Last week, right-wing pundit Matthew Vadum created a stir when he argued that -- as his piece at American Thinker is titled -- "Registering the Poor to Vote is Un-American." Here's how the piece starts:
Why are left-wing activist groups so keen on registering the poor to vote?
Because they know the poor can be counted on to vote themselves more benefits by electing redistributionist politicians. Welfare recipients are particularly open to demagoguery and bribery.
Registering them to vote is like handing out burglary tools to criminals. It is profoundly antisocial and un-American to empower the nonproductive segments of the population to destroy the country -- which is precisely why Barack Obama zealously supports registering welfare recipients to vote.
Equating "the poor" with criminals? Suggesting the wealthy aren't "open to bribery" and won't "vote themselves more benefits" (hello, tax loopholes)? 45 years after the Supreme Court ruled in the poll tax case Harper v. Virginia Board of Elections that voter qualifications can't be based on wealth, implying that maybe they should?
Rick Hasen, an election law professor at UCLA-Irvine, summed up the reaction of many: "Back after I puke."
Vadum isn't exactly a fringe figure on the right. Author of a 2011 book "exposing" ACORN -- praised by Rep. Michele Bachmann (R-MN) -- and writer for popular conservative websites like BigGovernment, Vadum works at the Capital Research Foundation, which has received millions of dollars from foundations run by the Koch brothers and other top conservative benefactors.
Indeed, the idea that citizens of lesser means -- even during a lingering economic downturn -- should be denied the vote is a theme that appears to be gaining currency among some leading conservatives.
Last year, Judson Phillips, president of Nashville-based Tea Party Nation, declared on a radio show that it "makes a lot of sense" to go back to a system in the U.S. where voting is restricted to citizens who own property -- a troubling prospect for the one-third of U.S. residents who rent their homes, and would presumably be denied the franchise.
Rush Limbaugh seems to agree with Vadum as well. In December 2010, commenting on a news report about people lining up for housing assistance, Limbaugh asked:
"If people can't even feed and clothe themselves should they be allowed to vote? Should they be voting?"
As Ari Berman points out in a recent Rolling Stone piece, this isn't the first time leading conservatives have called for taking the franchise from those at the lower end of the economic ladder -- and less likely to vote Republican.
As influential conservative activist Paul Weyrich told a gathering of evangelicals in 1980:
I don't want everybody to vote. As a matter of fact, our leverage in the elections quite candidly goes up as the voting populace goes down.
While not as shocking as outright calls to keep poor people from voting, Berman argues that Republicans have pushed a bevy of laws over the last year that could have the same result, including requirements for voters to show a photo ID at the polls, restrictions on voter registration drives and moves to limit early voting.
The aim of peeling off Democratic votes with a big election year coming up seems clear enough.

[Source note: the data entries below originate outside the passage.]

Simulation summary

(110)-oriented AlRh2Sc3 surface (P4/mmm), 6.8 Å thick film by HISS => calculated band gap 0.00 eV
Al4Ga3N7 (Cm), Fe on the Ga site (site 3 of 3), 1-in-6 replacement by TASK => net spin moment of the cell 5 μB, largest spin moment on one atom 4.013 μB
(100)-oriented BiIn2Ti5 surface (I4/mmm), 8.4 Å thick film by vdW-DF3-opt2 => density of states within about 0.2 eV of the Fermi level 1.169 states/eV per atom
La2W3O12 (C2/c), Pb substituting for W (4-fold site), 1 in 6 by TM => net spin moment of the cell 2 μB, largest spin moment on one atom 0.434 μB
CuRu3Ta2Ti2 (R3m), Ni on the Cu site, 1-in-4 replacement by DFT-r2SCAN => lattice constant a 4.382 Å, lattice constant c 21.62 Å, mean distance from the doped site to its 8 nearest neighbours 2.672 Å, change in volume per atom -0.198 %
TaZr7C4N4 (Pm), neutral vacancy on the C sublattice (site 3 of 4), 32-atom cell, μ_i = μ_i(pure element) by MACE-MPA-0 (machine-learned potential) => formation energy 1.00 eV
(010)-oriented ZnNiRh4 surface (C2/m), 15.7 Å thick film by DFT-r2SCAN => work function 4.26 eV
(100)-oriented CuAuSrGe2 surface (I-4m2), 6.5 Å thick film by DFT (LDA) => calculated band gap 0.00 eV
Co2Ni3Al5 (P4/mmm), neutral Al vacancy (site 3 of 3), 40-atom cell by DFT-PBEsol => mean outward shift of the defect site's first shell of neighbours -0.054 Å, largest shift of a host atom 0.094 Å
Ta2BaSe3S3 (Cm) by DFT-HSE06 => calculated band gap 1.68 eV
Hf2TiSSe5 (Cm), P substituting for Se (site 5 of 5), 1 in 15 by SevenNet-0 (machine-learned potential) (remark: doubtful: it includes the strain energy of another functional's geometry) => substitution energy 1.28 eV
(110)-oriented Na2KP surface (Fm-3m), 7.6 Å thick film by HSE12s (remark: doubtful: it includes the strain energy of another functional's geometry) => surface energy 0.46 J/m2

ZnGe2O5 (C2/c) by DFT-r2SCAN -> calculated band gap 2.56 eV
TiFeN (P4/nmm), spins parallel by AM05 -> magnetic moment 0.64 μB/atom
TaNb₂MoS₈ (P6̄m2) by r2SCAN+D3(BJ) -> volume 19.1 Å³/atom
Y3Ru2Zn4 (C2/m), +1% biaxial strain in the (001) plane by HSEsol -> density of states within about 0.2 eV of the Fermi level 0.428 states/eV per atom, energy relative to the unstrained cell 1.333 meV/atom, mean in-plane stress, positive in tension 1.106 GPa
Sc4TeS2 (Cmcm), +1% biaxial strain in the (010) plane by DFT-PBEsol -> density of states within about 0.4 eV of the Fermi level 0.602 states/eV per atom, energy relative to the unstrained cell 1.226 meV/atom, mean in-plane stress, positive in tension 1.011 GPa
ordered Ga₀.₇₅Al₀.₂₅Se₀.₇₅S₀.₂₅ (P3m1) by PBEsol+D3(BJ) -> calculated band gap 0.83 eV
V₁₀Ru (C2/m), +1% biaxial strain in the (001) plane by DFT-HSE06 -> density of states within about 0.4 eV of the Fermi level 0.876 states/eV per atom, energy relative to the unstrained cell 1.465 meV/atom, mean in-plane stress, positive in tension 1.567 GPa
Ti₄RuPt (P4/mmm) by DFT-r2SCAN -> density 8.698 g/cm³, mean distance to the nearest neighbour 2.689 Å, lattice constant a 3.103 Å, lattice constant c 9.670 Å, mean distance from the Pt site to its 8 nearest neighbours 2.714 Å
DFT results

crystal; space group; theory; result
NiMn5O10B2; #26; r2SCAN+U shifted to the HSE06 gap; "refractive index at long wavelengths 2.29; electronic permittivity 5.24; refractive index at 589 nm 2.78; birefringence at long wavelengths 0.449; birefringence at 589 nm 1.905; onset of direct absorption at 1 per μm 1.68 eV"
intermetallic Sc8Zr4In; #12; r2SCAN; "plasma frequency 2.25 eV; rms Fermi velocity 2.04 ×10⁵ m/s; resistivity times mean free path 21.2 ×10⁻¹⁶ Ω m²; lowest plasma frequency 1.57 eV; highest plasma frequency 3.00 eV; resistivity times mean free path along best axis 12.5 ×10⁻¹⁶ Ω m²"
intermetallic La3Mg3In8; #71; r2SCAN; "nearest neighbours (In–In) 2.87 Å; nearest neighbours (Mg–In) 2.92 Å; nearest neighbours (La–In) 3.42 Å"
Bi2FeGaO6 (bismuth iron gallium oxide); #8; r2SCAN+U; largest spin moment within a sphere 3.76 μB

AlBaCa2 (Cmcm); HSE06; B0: 20 GPa
LiPt4Sc5 (P4/mmm); MACE-MPA-0 (machine-learned potential); B0: 86 GPa
BaO6SrTa2 (P4/mmm); MACE-MPA-0 (machine-learned potential); B0: 171 GPa
Co2Fe5Ni5 (C2/m); SevenNet-0 (machine-learned potential); B0: 143 GPa
KRbSeZn (F-43m), on the lattice of RbKZnTe; r2SCAN; B0: 9 GPa
AlBa2Bi5 (I4mm); PET-OMat-S (machine-learned potential); B0: 33 GPa
Au3Cu (I4/mmm); PBEsol; B0: 173 GPa
Hf2MoPt (P4/mmm); PET-OMAD-S (machine-learned potential); B0: 170 GPa
Ca2LaNbO6 (P21/c); MACE-MPA-0 (machine-learned potential); B0: 122 GPa
MnOTe2Y (C2/m); PET-OMat-S (machine-learned potential); B0: 53 GPa
Cd5MgS4Te2 (P3m1); BEEF-vdW; B0: 42 GPa
PdTa4 (I4/m); PET-OMat-S (machine-learned potential); B0: 193 GPa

Calculated properties

| Crystal | System | Functional | Remark | Core-level Ti 2p3/2 binding energy (from the Fermi level, calibrated to one measured line) [eV] |
|---|---|---|---|---|
| TiN(111), with a full layer of O in the places of the next N, and H on one O in three | surface Ti atom (bonded to H and 3 O, and to 2 Cl and Mo of the adsorbate; 0.8 Å above the adsorbate-free surface's top heavy atom) beside intact adsorbed MoCl5, coverage 1.08 per nm² | r2SCAN ΔSCF on r2SCAN+rVV10 geometries | its lab check passed, but had no case like this; an idealized termination; may be in another magnetic state; its calibration, in a metal, may not carry over; a bond of the surface opens; may include a change of magnetic state | 454.89 |
| TiSi2(001) (Strukturbericht C54, clean surface) | surface Ti atom (bonded to 8 Si, and to F of the adsorbate; level with the adsorbate-free surface's top heavy atom) beside intact adsorbed HF, coverage = 0.64/nm2 | r2SCAN ΔSCF on r2SCAN+rVV10 geometries | its lab check passed, but had no case like this; the thin slab distorts; the surface is metastable, as it has a lower form; its calibration, in a metal, may not carry over | 454.00 |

Simulation summary

When the etch step HCl(g) → Cl (on 1 Mo) + H (on 1 N) (HCl splitting its H-Cl bond, starting over Mo and N) on pristine β-Mo₂N(001) (periodic surface cell, 1.44 nm² in area) is calculated with RPBE//r2SCAN+rVV10 (remark: not checked against measurements; its electronic state is in doubt; r2SCAN+rVV10's magnetism here may be an artefact; the surface is metastable, as it has a lower form), the adsorption energy before reaction (negative if bound) is 0.07 eV and the reaction energy (from the separated reactants to the product) is -0.51 eV. When the surface reaction H₂* + Br* → HBr* + H* on the Si-terminated Mo₃Si(110) surface is calculated with r2SCAN+rVV10//rev-vdW-DF2 (remark: the same calculation in rev-vdW-DF2 missed its lab check), the activation barrier from the separately adsorbed reactants is 1.23 eV.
{"formula": "half-Heusler TiNiSn", "case": "+1.5% biaxial strain in the (001) plane", "xc": "SevenNet-0+D3(BJ) (machine-learned potential)", "strain energy [meV per atom]": 4.292, "mean in-plane stress σ∥ (positive = tensile) [GPa]": 2.717}
{"formula": "rutile TiO₂", "lab value": "TiO2 (anatase, I41/amd): hole mass = 0.8 m_e", "xc": "PBE", "hole conductivity effective mass (directional harmonic mean) [mₑ]": 3.307}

But historian Alex Keyssar, author of the seminal book The Right to Vote, argues that attempts to limit voting may have as much to do with economics as politics.
In U.S. history, for example, elites have pushed to restrict voting among the lower classes during times of economic upheaval, in part to stave off the possibility of political revolt:
The most common source of contractions of the franchise [in U.S. history has been] class apprehension--particularly when coupled with racial or ethnic divisions. The most well-known instance, of course, was the disfranchisement of African Americans in the South at the end of the nineteenth century; this was prompted not only by racism but by the desire of many white Southerners to maintain a disciplined and powerless agricultural labor force. Similar impulses figured in the passage of literacy tests aimed at Irish immigrants in Massachusetts in the 1850s, or Italians and Jews in New York in the early 1920s.
Which, says Judith Browne-Dianis of the civil rights group The Advancement Project, eerily resembles what is happening today:
Our democracy is supposed to be a government by, of and for the people. It doesn't matter how much money you have, what race you are or where you live in the country - we all get to have the same amount of power by going into the voting booth on Election Day. But those who passed these laws believe that only some people should participate. The restrictions undermine democracy by cutting off the voices of the people."